[m-rev.] for post-commit review: check for terms containing distinct vars in one place

[Zoltan Somogyi]

On 2024-05-10 14:45 +10:00 AEST, "Peter Wang" <novalazy at gmail.com> wrote:
>> @@ -7828,6 +7828,12 @@ However, variables which are in the range of a functional dependency
>>  need not appear in the signature,
>>  since it is known that their bindings will be determined
>>  from the bindings of the variables in the domain.
>> + at c XXX What about a class with two fundeps: A -> B, and B -> A.
>> + at c Both A and B are in the range of a fundep.
>> + at c The above text seems to imply that it is ok for *neither* to appear
>> + at c in the signature.
>> + at c Should we replace "since it is known that their bindings will be determined"
>> + at c with "provided that their bindings are determined"?
>>  
> 
> How about:
> 
>     Without any functional dependencies, all variables in constraints
>     must appear in the signature of the predicate or function being
>     declared.
>     However, a variable [that appears] in the range of a functional
>     dependency does not need appear in the signature *if* the variables
>     in the domain of that functional dependency do appear in the
>     signature.

I don't think that is quite right. Given functional dependencies
A->B and B->C, it is ok for only A to appear in the signature.
C does not have to appear there, even though B is not in the signature either,
because B is nevertheless determined by a type var, A, that *is* in the
signature.

We need to avoid being both too strict (ruling out the chained application of
more than one fundep, even though it is allowed, as with the {A->B, B->C} example
above) and too loose (allowing circular reasoning of the form "assuming
we know A, we can prove we know A", as with the {A->B, B->A} example
in the original text).
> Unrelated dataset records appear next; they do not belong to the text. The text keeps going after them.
Calculated properties

tetragonal PdPtSb (P4/nmm)
functional: r2SCAN meta-GGA
L* (CIELAB colour): 77
redness (a*): 2
b* (CIELAB color): 9
chroma (C*ab): 10

monoclinic W₂Ni₅Pt₅ (C2/m)
functional: r2SCAN meta-GGA
L* (CIELAB colour): 85
redness (a*): -1
b* (CIELAB color): 1
chroma (C*ab): 1

CaRh6SbAs3 (P-6m2)
functional: r2SCAN meta-GGA
L* (CIELAB colour): 77
redness (a*): -3
b* (CIELAB color): 2
chroma (C*ab): 4

tetragonal SrCa₄Mg₅ (P4/mmm)
functional: r2SCAN meta-GGA
L* (CIELAB colour): 82
redness (a*): -3
b* (CIELAB color): 1
chroma (C*ab): 3

tetragonal Ta₃Nb₂Pt (P4/mmm)
functional: r2SCAN meta-GGA
L* (CIELAB colour): 83
redness (a*): 0.00
b* (CIELAB color): 8
chroma (C*ab): 9

Nb3Ni2Pt3 (Immm)
functional: r2SCAN meta-GGA
L* (CIELAB colour): 83
redness (a*): -1
b* (CIELAB color): 5
chroma (C*ab): 5

tetragonal VPd₂Au₂ (I4/mmm)
functional: r2SCAN meta-GGA
L* (CIELAB colour): 84
redness (a*): -2
b* (CIELAB color): 7
chroma (C*ab): 7

orthorhombic CaYAu₄ (Amm2)
functional: r2SCAN meta-GGA
L* (CIELAB colour): 82
redness (a*): -6
b* (CIELAB color): 14
chroma (C*ab): 15

orthorhombic Ti₄BC₂ (Cmcm)
functional: r2SCAN meta-GGA
L* (CIELAB colour): 74
redness (a*): 2
b* (CIELAB color): 3
chroma (C*ab): 4

Sc3ZrPt2 (Pmc21)
functional: r2SCAN meta-GGA
L* (CIELAB colour): 75
redness (a*): 0.00
b* (CIELAB color): 8
chroma (C*ab): 8

orthorhombic ScNb₂Ru₅B₂ (Cmmm)
functional: r2SCAN meta-GGA
L* (CIELAB colour): 80
redness (a*): 0.00
b* (CIELAB color): 0.00
chroma (C*ab): 0.00

tetragonal Sc₂NiRh (P4/mmm)
functional: r2SCAN meta-GGA
L* (CIELAB colour): 68
redness (a*): 11
b* (CIELAB color): 9
chroma (C*ab): 15

hexagonal HfRhIr (P6₃/mmc)
functional: r2SCAN meta-GGA
L* (CIELAB colour): 75
redness (a*): 3
b* (CIELAB color): -6
chroma (C*ab): 7

monoclinic Pt₈Zn₂Sb (C2/m)
functional: r2SCAN meta-GGA
L* (CIELAB colour): 82
redness (a*): 0.00
b* (CIELAB color): 4
chroma (C*ab): 4

Co2HfGe (Fm-3m)
functional: r2SCAN meta-GGA
L* (CIELAB colour): 78
redness (a*): -9
b* (CIELAB color): 8
chroma (C*ab): 12

orthorhombic Zr₂Pd₈Si (Immm)
functional: r2SCAN meta-GGA
L* (CIELAB colour): 77
redness (a*): -3
b* (CIELAB color): 0.00
chroma (C*ab): 3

It is difficult to thread the needle between these two issues.
I can't think of a way to do that using simple and short text, because I think
that what we need to describe is forward chaining: starting with a given set of type vars
from the signature, and adding to that set  by applying fundeps *whose domain
is already in that set*.

I thought we can describe things using dags, along the lines of

(1) every fundep with N type vars in its domain and M in its range defines N*M directed edges.
with each one pointing from a var in the domain to one in the range, and (2) every var that
is not in the signature must be reachable from the vars that are in the signature.

But I can't come up with a correctness argument for this description, because I have the
nagging feeling that treating a fundep such as P,Q->R as two *independent* edges,
P->R and Q->R, loses significant information. In reality, fundeps are not really
collections of edges, they are *hyperedges*. But if we use that terminology, we lose
at least 95% of our audience.

Zoltan.